→ **What to produce**
For the listing below, work out the number of lines that hold "Answer" and return that number alone.

→ **Records for this exercise**
+ + + + +
When a vacant beryllium site (VBe) in Cd$_3$BeS$_4$ [#121] is calculated with r2SCAN with HSE06 band edges (remark: further charges may be stable), the number of unpaired spins in charge state +2 is 0.00, the number of unpaired spins in charge state 0 is 0.00, the number of unpaired spins in charge state -1 is 1 and the number of unpaired spins in charge state -2 is 0.00.
When Ga on Si's site next to Se on Si's site in diamond cubic Si [Fd-3m] is calculated with r²SCAN (remark: at or just beyond a band edge in HSE06), the (0/−1) acceptor level above the valence band is 0.90 eV.
When boron incorporated on the silicon sublattice (BSi) in SiO$_2$ (silicon(IV) oxide) [#9] (on the 4a site, fractional coordinates 0, 0.13, 0) is calculated with r2SCAN with HSE06 band edges (remark: further charges may be stable), the number of unpaired spins in charge state 0 is 1 and the number of unpaired spins in charge state -1 is 0.00.
We ran r2SCAN+rVV10 with HSE06 band edges on antisite cadmium on the gallium sublattice (CdGa) in AgCd$_2$GaSe$_4$ [#121] and found that its (0/−1) acceptor level above the valence band is 0.10 eV and its (0/−1) acceptor level below the conduction band is 1.35 eV.
When fluorine incorporated on the selenium sublattice (FSe) in orthorhombic stannous selenide [#62] is calculated with r2SCAN+rVV10 with HSE06 band edges (remark: further charges may be stable), the (+1/−1) transition level above the valence band is 0.97 eV and the (+1/−1) transition level below the conduction band is 0.08 eV.
We ran r²SCAN on the (100) surface of ScIrGe [Pnma] (ending in Sc over Ir) and found that its workfunction is 2.89 eV.
When a configurationally random alloy of B$_{0.75}$Ga$_{0.25}$N [#194] is calculated with r2SCAN+rVV10 (remark: The cell didn't keep the structure that is given, since its atoms moved up to 1.3 Å from their sites, so its values are those of a distorted form), the formation energy is -0.98 eV per atom.
We ran r2SCAN with HSE06 band edges on fluorine incorporated on the selenium sublattice (FSe) in Mg$_6$Se$_5$S [#12] (4g position, fractional coordinates 0, 0.33, 0, growth environment where the defect forms most readily) and found that its defect formation enthalpy with the Fermi energy at midgap is 0.28 eV.
When antisite zinc on the rhodium sublattice (ZnRh) in ZnRh$_2$Se$_4$ [#227] (optimal growth conditions for forming the defect) is calculated with r2SCAN with HSE06 band edges (remark: further charges may be stable), the defect formation enthalpy with the Fermi energy at midgap is 0.94 eV.
We ran r2SCAN+rVV10 on the (100) surface of Ba2SnS4 [Ama2] (ending in half a plane of Ba over S) and found that its outward relaxation of surface Ba atoms relative to the slab center is -0.28 Å.
We ran r2SCAN with HSE06 band edges on a native calcium interstitial (Ca$_{i}$) in SrCa$_5$S$_6$ [#12] (remark: further charges may be stable) and found that its (+2/+1) double donor level above the valence band is 3.23 eV, its (+2/+1) double donor level below the conduction band is 0.19 eV, its (+1/0) donor level above the valence band is 3.38 eV and its (+1/0) donor level below the conduction band is 0.05 eV.
We ran r²SCAN on the Ag_Ge + Ge_Ag antisite pair in Ag$_6$GeO$_4$(SO$_4$) [#141] (charge: 0) and found that its E$_f$ (close antisite pair) is 4.63 eV.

First-principles data

Q: What does BEEF-vdW give for cubic Hf3N4 (I-43d)?
A: The isotropic modulus of rigidity is 116 GPa, the isotropic modulus of elasticity E is 292 GPa, the ν (polycrystalline) is 0.263, the second-order elastic constant C11 is 383 GPa, the second-order elastic constant C12 is 117 GPa and the second-order elastic constant C13 is 117 GPa.

Task: estimate the rVV10 result for Ge.
Answer: isotropic modulus of rigidity 41.1 GPa, isotropic modulus of elasticity E 98.8 GPa, ν (polycrystalline) 0.204, second-order elastic constant C11 95.7 GPa, second-order elastic constant C12 35.5 GPa and second-order elastic constant C13 35.5 GPa
In the lab, it shows a shear modulus of 56.6 GPa (diamond, isotropic polycrystal average), a Young's modulus of 130 GPa, a Poisson's ratio of 0.207 (isotropic average of measured elastic constants), a C11 of 129 GPa (cubic, single crystal, 298 K) and a C12 of 48.23 GPa (single crystal, 298 K).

* Pt2Ni2Cu2Al9 (No. 164), Zn substituting for Al (Zn(Al)) (next to 6 Ni), 1-in-27 replacement: PBEsol density of states N(E) averaged over approximately EF ± 0.4 eV 0.223 states/eV per atom
* 2H-indium arsenide, Se substituting for In (Se(In)), 1-in-18 replacement: PBEsol (remark: doubtful) ΔE_sub 2.21 eV
* post-perovskite magnesium metagermanate, Pb substituting for Ge (Pb(Ge)), 1-in-6 replacement: HSE06 calculated largest gap near EF 3.668 eV, calculated electronic gap between occupied and empty levels 3.668 eV [lab value: undoped MgGeO3 (Pbca): optical gap = 5.68 eV (polycrystal, 295 K, diffuse reflectance)]
* indium(I) selenide (In2Se) (No. 12), (001) slab, 12.2 Å thin film: PBEsol EA 3.81 eV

Simulation summary

Zn5AlSeTe5 in P1, #1 (far configuration) was studied in AM05 (remark: doubtful: it includes the strain energy of another functional's geometry), where its E_int of the pair (< 0 for attraction) equals 0.119 eV.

* AcPtGe [P-6m2]: r²SCAN density 11.05 g/cm³, energy above competing phases 30 meV/atom, cohesive energy 5.50 eV/atom, states at Fermi level 0.75 per eV per atom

Formula; Case; Theory; Remark; Electron affinity [eV]
ZrSnS4; neutral sulfur on the tin site in a sheet, 36-atom supercell; HSE12s; doubtful; 5.26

Simulation summary

1. AgYCaTe3 [P2_1/m, no. 11]: r²SCAN + SOC spin splitting ΔEVB 0.00 meV, valence-band spin-splitting strength αv 0.00 eV Å, conduction-band spin splitting 0.00 meV, coefficient α of the linear-in-k spin splitting in the conduction band 0.00 eV Å
2. Sr2LuBiO6 [P21/c]: r²SCAN + SOC spin splitting ΔEVB 0.00 meV, valence-band spin-splitting strength αv 0.00 eV Å, conduction-band spin splitting 0.00 meV, coefficient α of the linear-in-k spin splitting in the conduction band 0.00 eV Å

compound  space group  case  theory  remark  theoretical VBM–CBM gap [eV]  measured
SrCaCd2P3  Cm  -  B1WC  -  1.24  -
rhombohedral ordered In0.5Ga0.5P  R-3m  (11-20) surface, 6.0-Å-thick slab  WC  doubtful: the gap is so narrow that the bands may be crossed or inverted  0.05  bulk In0.5Ga0.5P (alloy, F-43m): band gap 1.9 eV (295 K)
rhombohedral Ru5Co  R32  -  HSE  -  0.00  -
hexagonal HfAgZn  P-6m2  (11-20) surface, 4.5-Å-thick slab  GGA-PBEsol  -  0.00  -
Q: What does LDA give for iridium substituting for lead (Ir_Pb) in PbSe2 [I4/mcm] (1 in 8) (remark: doubtful: it includes the strain energy of another functional's geometry)?
A: The substitution energy E_sub is 1.83 eV.

Task: estimate the BEEF-vdW result for Cd substituting for Al in Ni7Al [Fm-3m] (1 in 4).
Answer: substitution energy E_sub 2.36 eV

Task: estimate the r2SCAN+SOC result for tungsten substituting for niobium (W_Nb) in TaNb2VC4 [P4/mmm] (1 in 8).
Answer: substitution energy E_sub 1.58 eV

Q: What does MS0 give for rhenium substituting for titanium (Re_Ti) in corundum-type Ti2O3 (1 in 16) (remark: doubtful: it includes the strain energy of another functional's geometry)?
A: The substitution energy E_sub is 6.02 eV.

Q: What does HSE06 give for selenium substituting for oxygen (Se_O) in ScOF [P41212] (1 in 16)?
A: The substitution energy E_sub is 5.05 eV.

Q: What does PBEsol give for Cd substituting for Cu in CaCu2O4 [Pmna] (1 in 8) (remark: doubtful: two programs disagree under PBEsol)?
A: The substitution energy E_sub is 0.66 eV.

Q: What does TPSS give for zinc substituting for aluminum (Zn_Al) (site 4 of 6) in Al3As2Sb [P1] (1 in 12) (remark: doubtful: it includes the strain energy of another functional's geometry)?
A: The substitution energy E_sub is 0.90 eV.

Task: estimate the HSE06+D3(BJ) result for germanium substituting for tin (Ge_Sn) (site 5 of 5) in ordered SnS1.8Se0.2 [P3m1] (1 in 15).
Answer: substitution energy E_sub 0.88 eV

Simulation summary

compound & space group & system & theory & result \\
\hline
(11$\bar{2}$0) ordered Ga$_{0.5}$Al$_{0.5}$P surface & R3m, No. 160 & 7.7 Å film & DFT-PBEsol & mean distance to the nearest neighbour 2.332 Å; distance between the film's outermost nuclei 6.239 Å; shortest distance between two atoms 2.318 Å \\
BiNa$_{3}$ & - & thin (110)-oriented layer, about 13 Å thick, with Au for the outermost Na & DFT-PBEsol & mean distance to the nearest neighbour 3.020 Å; height between the outermost atoms 11.15 Å; distance from a replaced site to the nearest atom of the rest of the film 2.805 Å \\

Calculated properties

Formula; Symmetry; System; Functional; Remark; Result
ε-InSe; -; -; strained cells' levels (r2SCAN, without spin-orbit coupling); -; holes' deformation potential 2.8 eV
orthorhombic BaCr2O4; Pmmn, orthorhombic; temperature: 300, mass of: Ba, mass: 40.0; Boltzmann equation in r2SCAN+U, with Ba's mass set to 40; without scattering by spins; "mean lattice thermal conductivity at 300 K by the Boltzmann equation in r2SCAN+U, with one element's mass changed 17.29 W/(m K); lattice thermal conductivity in its best direction at 300 K by the Boltzmann equation in r2SCAN+U, with one element's mass changed 23.31 W/(m K); lattice thermal conductivity in its worst direction at 300 K by the Boltzmann equation in r2SCAN+U, with one element's mass changed 8.89 W/(m K); ratio of the best direction's lattice thermal conductivity to the worst's at 300 K by the Boltzmann equation in r2SCAN+U, with one element's mass changed 2.62; mean lattice thermal conductivity with one isotope of each element at 300 K by the Boltzmann equation in r2SCAN+U, with one element's mass changed 17.56 W/(m K); lattice thermal conductivity along a at 300 K by the Boltzmann equation in r2SCAN+U, with one element's mass changed 19.68 W/(m K)"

Calculated properties

crystal, symmetry, system, theory, κ_lat [W/(m·K)], lattice contribution to thermal conductivity in the isotopically pure limit [W/(m·K)], phonon thermal conductivity for a grain size of 100 nm [W/(m·K)], phononic thermal diffusivity [mm²/s], C_V/V [MJ/(m³ K)], heat-capacity-weighted anharmonic phonon linewidth as a percentage of frequency
hexagonal La3AgSnS7, P63, at 600 K, r²SCAN, 0.91, 0.91, 0.77, 0.54, 1.69, 4.8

DFT results

r²SCAN+rVV10 predicts that Sn₂Ge₂Sb₅ (R3m) has an E_form of 0.03 eV per atom.
r²SCAN+rVV10 predicts that RbCuGe₂Te₃ (P6₃/m) has a net spin moment of 0.00 μB per atom.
At the hybrid DFT (HSE06) level, In2ZrTi (P4mm) shows a cell volume per atom of 21.8 Å³ per atom.
Experiment gives HgTe (F-43m) a volume of 33.50 Å³/atom (diffraction). At the PET-MAD-S 1.6 (machine-learned potential) level, zinc-blende HgTe shows a cell volume per atom of 35.6 Å³ per atom.
According to vdW-DF3-opt1, WRu2Zn (P4/mmm) has a cell volume per atom of 14.0 Å³ per atom.
According to DFT-PBEsol, CsRbPdH4 (P-4n2) has a cell volume per atom of 22.0 Å³ per atom.
At the DFT (r2SCAN) level, K2ZrBr5I (I4mm) shows a cell volume per atom of 36.0 Å³ per atom.
As measured, unstrained SiO2 (Cc) has a volume of 14.74 Å³/atom (diffraction). At the mBEEF level, SiO2 (Cc) (+1.6% biaxial strain in the (010) plane) shows a cell volume per atom of 15.8 Å³ per atom.
According to SevenNet-0 (machine-learned potential), Cd2Sn3O8 (C2/m) (at 4.5 GPa) has a cell volume per atom of 13.6 Å³ per atom.
At the PET-OMAD-S (machine-learned potential) level, Na4KH5 (R-3m) shows a cell volume per atom of 15.2 Å³ per atom.
According to hybrid DFT (HSE06), Ta2WSi6 (C222) has a cell volume per atom of 14.0 Å³ per atom.
In the lab, unstrained TaB2 (P6/mmm) shows a volume of 8.81 Å³/atom (diffraction). At the DFT (r2SCAN) level, hexagonal TaB2 (+2.4% biaxial strain in the (10-10) plane) shows a cell volume per atom of 9.4 Å³ per atom.
According to DFT (r2SCAN), AgTlSTe (I2_12_12_1) has a cell volume per atom of 30.0 Å³ per atom.
At the BEEF-vdW level, SnPtS3Se (Pm) shows a cell volume per atom of 24.3 Å³ per atom.
At the PET-OMat-S (machine-learned potential) level, InGa3P3Sb (P3m1) (-0.8% biaxial strain in the (11-20) plane) shows a cell volume per atom of 24.2 Å³ per atom.
According to hybrid DFT (HSE06), BeZnS2 (Pmc2_1) has a cell volume per atom of 16.9 Å³ per atom.
At the r²SCAN+D3(BJ)-ATM+SOC level, Mg4PtCu (I422) shows a cell volume per atom of 17.8 Å³ per atom.
At the SG4 level, CaMgAu2 (C2/m) shows a cell volume per atom of 21.2 Å³ per atom.
At the DFT (LDA) level, HfNi2Si2 (Fmmm) shows a cell volume per atom of 12.9 Å³ per atom.
According to DFT-PBEsol, Zr5Hg (P4/mmm) has a cell volume per atom of 21.8 Å³ per atom.
According to DFT (r2SCAN), HfTiP (P4/nmm) has a cell volume per atom of 16.0 Å³ per atom.
At the DFT (r2SCAN) level, ScCuGa2 (R-3m) shows a cell volume per atom of 16.8 Å³ per atom.
At the r²SCAN+SOC level, Cu3Sc3SiSe8 (P-4) shows a cell volume per atom of 24.6 Å³ per atom.
At the HSE03 level, Ta2CuPdAl2 (C2/m) shows a cell volume per atom of 15.0 Å³ per atom.
According to DFT-PBEsol, Ba2Mg2Al (C2/m) has a cell volume per atom of 33.8 Å³ per atom.
According to DFT (r2SCAN), Sr2Co6Al3Ga (P-6m2) has a cell volume per atom of 16.4 Å³ per atom.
Simulation summary

Formula & Symmetry & Case & Theory & Result \\
\hline
InAlPAs & R3m & - & DFT-PBE & a-axis length 4.116 Å; unit-cell edge length c 20.32 Å; density 4.139 g/cc; ⟨d_NN⟩ 2.497 Å; shortest P nearest-neighbour distance 2.474 Å; distance from phosphorus to the furthest atom in its first coordination sphere 2.579 Å \\
lithium chromium silver oxide (Li2Cr6AgO12) & P-3 & - & PBE+U & a-axis length 9.081 Å; unit-cell edge length c 2.963 Å \\
indium aluminum phosphide (In5AlP6) & Pm & - & DFT-PBE & a-axis length 7.202 Å; length of lattice vector b 4.157 Å; unit-cell edge length c 10.19 Å; density 4.286 g/cc; ⟨d_NN⟩ 2.509 Å; lattice parameter β (conventional cell) 90.03 deg \\
lead hafnium titanium oxide (Pb2HfTiO6) & I4mm & - & DFT-r2SCAN & a-axis length 5.672 Å; unit-cell edge length c 8.317 Å; density 9.145 g/cc; ⟨d_NN⟩ 2.051 Å; shortest O nearest-neighbour distance 1.821 Å; distance from oxygen to the furthest atom in its first coordination sphere 2.207 Å \\
MgCd7Se3Te5 & Cm & uniaxial strain ∥ [010]: +1% & DFT-PBE & a-axis length 14.87 Å; length of lattice vector b 9.196 Å; unit-cell edge length c 7.858 Å; density 5.212 g/cc; ⟨d_NN⟩ 2.750 Å; shortest Mg nearest-neighbour distance 2.666 Å \\
indium gallium nitride (In2GaN3) & Cmc21 & - & DFT-PBE & a-axis length 10.39 Å; length of lattice vector b 5.994 Å; unit-cell edge length c 5.581 Å; density 6.523 g/cc; ⟨d_NN⟩ 2.043 Å \\
scandium indium oxide (ScInO3) & R3c & - & DFT-PBEsol & a-axis length 5.410 Å; unit-cell edge length c 14.44 Å; density 5.657 g/cc; ⟨d_NN⟩ 2.074 Å; shortest Sc nearest-neighbour distance 2.061 Å; distance from scandium to the furthest atom in its first coordination sphere 2.194 Å \\
TiTaWVC2 & Pm & uniaxial strain ∥ [100]: +1.5% & DFT-r2SCAN & a-axis length 5.285 Å; length of lattice vector b 3.016 Å; unit-cell edge length c 9.481 Å; density 10.72 g/cc; ⟨d_NN⟩ 2.105 Å; shortest V nearest-neighbour distance 2.066 Å \\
+ + + + +
→ **Response to this task**
4